The problem is that, today, there is little attempt to go beneath the compulsive “drives” of sexuality, as Freud called them. Our culture simply accepts them as given, to be accepted, and indulged.

One late-night TV programme, I happened to chance upon, was set-up as an exploration of sexual desire and experimentation, with so-called sex-experts to provide practical guidance.

Two young women stand out to me from among the participants, in terms of their obvious damage and vulnerability.

One had been accused by her boyfriend of being a “sex addict”, because of her frequent masturbation.

The advisor tried to get her to accept that her sexual appetite was normal.

But, this person had also undergone several cosmetic surgeries, to attain the “rounded” figure she thought more womanly.

No comment was made about this.

Nor any suggestion that she should examine her self-image and how this might affect her sexual compulsion.

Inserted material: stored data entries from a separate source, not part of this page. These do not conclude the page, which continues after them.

- Fe5CoGa2 (space group Pbam): r²SCAN formation energy -0.15 eV/atom
- K2AlGaSe4 (space group C2), C2 order with 33% unlike pairs: r2SCAN-L (remark: doubtful: it includes the strain energy of another functional's geometry) formation energy -1.15 eV/atom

First-principles data

Crystal, Space group, Case, Functional, Calculated smallest direct gap [eV]
Zn2HgSeTe2, I-4m2, using the Cd2HgSeTe2 cell parameters, HSE06, 0.678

Simulation summary

compound; system; method; remark; result
amorphous gallium zinc oxide with an atomic Ga:Zn ratio of 5:1; "O atom (bonded to 2 Ga and 1 Zn; 2.71 Å from the defect) at an O vacancy (charge 0; the missing O was bonded to 2 Ga and 2 Zn; nearest metals Ga at 1.5 Å, Ga at 1.7 Å, Zn at 2.5 Å, Zn at 2.6 Å and Ga at 3.3 Å)"; HSE06 on r2SCAN geometries; "such values missed their lab check; a learned potential made the glass"; quadrupole coupling C_Q of ¹⁷O 5.98 MHz
amorphous indium gallium oxide with an atomic In:Ga ratio of 1:1; "O atom (bonded to 1 In and 2 Ga; to 2 In without the defect; 2.24 Å from the defect) at interstitial H (charge -1; as H on metal; nearest metals In at 1.7 Å, In at 2.0 Å, Ga at 3.2 Å, Ga at 3.5 Å and In at 3.5 Å)"; HSE06 on r2SCAN geometries; "such values missed their lab check; a learned potential made the glass; usually not the lowest form at this charge; includes a lasting rearrangement of the glass"; quadrupole coupling C_Q of ¹⁷O 5.34 MHz
amorphous phase of In-Ga-Zn-O with 3:1:1 cation stoichiometry; "O atom (bonded to 3 In; 1.73 Å from the defect) at interstitial H (charge -1; as a hydroxyl; nearest metals In at 2.4 Å, In at 2.5 Å, In at 2.9 Å, Ga at 2.9 Å and Ga at 3.3 Å)"; DFT (r2SCAN); "such values missed their lab check; a learned potential made the glass; metals trap two of the electrons, and in HSE06 such forms are almost never as stable as charge +1; the sign means little, as η is near 1"; "quadrupole coupling C_Q of ¹⁷O 1.43 MHz; field-gradient asymmetry η 0.99"
amorphous indium gallium oxide with an atomic In:Ga ratio of 3:1; "O atom (neighbours Ga at 1.81 Å (which has 4 O), In at 2.06 Å (5 O), In at 2.37 Å (6 O); 2.35 Å from the defect) at interstitial H (charge -1; as H on metal; nearest metals In at 1.8 Å, In at 2.0 Å, Ga at 2.8 Å, In at 3.0 Å and Ga at 3.1 Å)"; DFT (r2SCAN); "such values missed their lab check; a learned potential made the glass; usually not the lowest form at this charge"; "quadrupole coupling C_Q of ¹⁷O 4.85 MHz; field-gradient asymmetry η 0.72"
amorphous phase of In-Ga-Zn-O with 1:2:1 cation stoichiometry; O atom (bonded to 3 In and 1 Zn at 2.05 to 2.26 Å), no defects, quench #3; DFT (r2SCAN); "such values missed their lab check; a learned potential made the glass"; "quadrupole coupling C_Q of ¹⁷O -2.71 MHz; field-gradient asymmetry η 0.48"
reduced-density amorphous InGaZnO4 (ρ = 5.53 g cm⁻³); O atom (bonded to 1 In and 2 Ga at 1.84 to 2.18 Å), no defects, quench #2; r2SCAN with semicore states; "such values missed their lab check; a learned potential made the glass"; quadrupole coupling C_Q of ¹⁷O 4.81 MHz
amorphous In-Ga-Zn oxide (In:Ga:Zn = 2:1:1); "O atom (bonded to 3 In; 3.72 Å from the defect) at an O vacancy (charge +2; the missing O was bonded to 2 In and 1 Ga; nearest metals In at 2.3 Å, Ga at 2.4 Å, In at 2.4 Å, In at 2.7 Å and Ga at 3.5 Å)"; DFT (r2SCAN); "such values missed their lab check; a learned potential made the glass; includes a lasting rearrangement of the glass"; "quadrupole coupling C_Q of ¹⁷O 3.76 MHz; field-gradient asymmetry η 0.52"
amorphous In-Zn oxide (In:Zn = 1:3); "O atom (bonded to 4 Zn; 3.85 Å from the defect) at an O vacancy (charge +2; the missing O was bonded to 2 In and 2 Zn; nearest metals In at 2.1 Å, Zn at 2.6 Å, Zn at 2.6 Å, In at 2.7 Å and Zn at 3.2 Å)"; LAK on r2SCAN geometries; "such values missed their lab check; a learned potential made the glass; includes a lasting rearrangement of the glass"; quadrupole coupling C_Q of ¹⁷O 1.69 MHz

No deeper investigation; just a total surface acceptance of what she presented. The other example, was a woman who wanted to try “pegging”, that is penetrating a male partner with a strap-on dildo.

The expert, however, had already asked her about her previous sexual experiences. In reply, she’d mentioned that she’d been “slapped”, “punched”, and “spat on”.

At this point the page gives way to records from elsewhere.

DFT results

DFT (r2SCAN) predicts that BaGeSi (space group P-6m2) has an enthalpy of formation of -0.44 eV per atom.
r²SCAN+rVV10 gives Sr₆RhIr (space group Amm2) an average net Bader charge per Sr atom of 0.89 e, an average net Bader charge per Rh atom of -2.61 e and an average net Bader charge per Ir atom of -2.72 e.
DFT (r2SCAN) gives Sc₄Ti₂Ga₃N₃ (space group C2/c) a plasma frequency of 3.26 eV, an rms electron group velocity at EF of 3.49 ×10⁵ m/s, a resistivity–mean free path product (ρλ) of 18.2 ×10⁻¹⁶ Ω m², a minimum plasma frequency of 1.32 eV, a largest principal value of ωp of 3.90 eV and a ρλ product along the best axis of 12.9 ×10⁻¹⁶ Ω m².
DFT (r2SCAN) predicts that PdAuBi (space group I4mm) has an unscreened free-carrier plasma energy ħω_p of 6.59 eV, a lowest of the three principal unscreened plasma energies of 6.19 eV, a lowest volume plasmon energy Ep of 13.49 eV, a plasmonic quality factor −ε1/ε2 at 633 nm of 0.00, a solar absorptance αs (opaque) of 35 % and a luminous transmittance T_lum for a 10 nm thin film of 19 %.
DFT (r2SCAN) predicts that PuRh2 (space group Fd-3m) has a magnitude of the Pu spin magnetic moment with spin-orbit coupling of 4.62 μ_B, a magnitude of the Rh spin magnetic moment with spin-orbit coupling of 0.22 μ_B and a total ms (with SOC) of 4.65 μB per formula unit.
DFT (r2SCAN) gives YCu₂F₆ (space group C2/m) a Cu–F nearest-neighbor distance of 1.96 Å and an Y–F nearest-neighbor distance of 2.20 Å.
DFT (r2SCAN) predicts that the 121Sb Mössbauer spectrum of KSb4F13 (space group I-4) has a Sb Mössbauer isomer shift with respect to InSb of -6.87 mm/s, a quadrupole coupling eQV_zz at the Sb site of 16.05 mm/s, an antimony electric field gradient (Vzz) of -36.6 ×10²¹ V/m² and a quadrupole asymmetry parameter for antimony of 0.11.
DFT (r2SCAN) gives Ba3SrZn (space group P21/m) a logarithmic volume derivative of the magnetic moment of 0.30 and a B of 11.0 GPa.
Simulation summary

Zr6FeBi2 (0001) (space group P-62m) / r2SCAN / E_vac − EF 3.3 eV
BaAg2SnS4 (space group I222) / r2SCAN / calculated smallest direct band-gap energy Eg,dir 1.31 eV
AgAlP2Se6 (space group C2) / HSE06 / calculated smallest direct band-gap energy Eg,dir 2.28 eV / calculated energy gap including spin-orbit interaction 1.98 eV [lab value: AgAlP2Se6 (monoclinic): band gap 2.42 eV]
Sr3CuAu2 (space group Pnma) / r2SCAN+rVV10 / volume per atom 29 Å3/atom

We ran r2SCAN on Ba2HgCrO6 in P-1 and found that its formation energy is -2.24 eV/atom.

It appeared that pegging was the next on her list of demeaning sexual practices; perhaps to get even with men?

But, again, no questions were asked to discover what psychological wound this desire represented; merely a superficial concern with whatever she wanted, at that moment.

There was no delving into trauma. Nor was any counselling offered.

As Freud pointed out, however, we often do not know why we do what we do, especially in the realm of the sexual.